The bittersweet comedy-drama brings Streep, 63, and Tommy Lee Jones, 65, together for the first time as a couple whose marriage has so lost its spark that they give each other a new cable TV subscription for their 31st wedding anniversary.
Desperate for a shake up, Kay (Streep) persuades a reluctant Arnold (Jones) to attend a week-long counseling retreat with a couple's specialist, played by Steve Carell, the former star of TV comedy "The Office." All three sat down with Reuters in a joint interview.
"You get acclimated and I think people lose heart in themselves. You feel your own limits as time goes on and it's nice to have someone else to blame it on," Streep said of Kay and Arnold's stale relationship.
Jones, better known for his dry-humored roles in the "Men in Black" action movie franchise, said: "People get bored. And lazy. They do look for someone to blame."
The movie, which opened in U.S. theaters this week, mines the romance-for-the over 50s territory seen in Streep's more exuberant 2009 comedy "It's Complicated."
Streep, who has won three best-actress Oscars, said the movie was aimed at a discerning, baby-boomer audience that doesn't "respond to the same sort of things that kids do. They're looking for something that used to be in films of their era, and they don't find it."
"IT BETTER BE FUNNY!"
As Kay and Arnold try to find their way back to each other, they stumble through a series of sexual exercises often as sad as they are funny.
That includes Kay experimenting with a banana and an intimate, but awkward, movie date with her husband.
"It better be funny!" Streep quipped of the sex-act scene. "It was uncomfortable for my knees. I have bad knees."
Streep's Kay is an unglamorous retail employee whose husband is a cranky accountant with a regimented lifestyle.
Each day begins with Kay frying eggs and bacon for her spouse and ends when Arnold falls asleep in his lounge chair watching TV before Kay wakes him to head to their separate bedrooms.
"There's always one person who's agitated and one who says, 'It's fine,' said Streep. "The drama is getting the one character to move the other to a place where they both discover how much they need and love each other."
Carell says that while age is a theme of the movie, the story is universal and the struggles Kay and Arnold face could be experienced by people of any age.
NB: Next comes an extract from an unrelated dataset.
compound  space group  case  method  remark  near-Fermi-level density of states (DOS, window half-width ≈ 0.2 eV) [states/eV per atom]
hafnium zirconium nitride (HfZr5N5)  C2/m  (100)-oriented surface, film 9.6 angstroms in thickness  PBEsol  doubtful  0.560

"I think it's about love," said Carell. "It's about relationships. It's about commitment. It's about an older couple, but a good story is a good story.
"Hope Springs" has a 78-percent positive rating on Rotten Tomatoes, a review aggregator website, with most critics praising the performances of the three lead actors.
Time magazine's Mary Pols said that it "isn't an exciting movie, not remotely ... but I couldn't look away."
Manohla Dargis of the New York Times was less enthusiastic, however, calling it "an awkward cross between a domestic comedy and a marital tragedy that's laced with laughs, soggy with tears."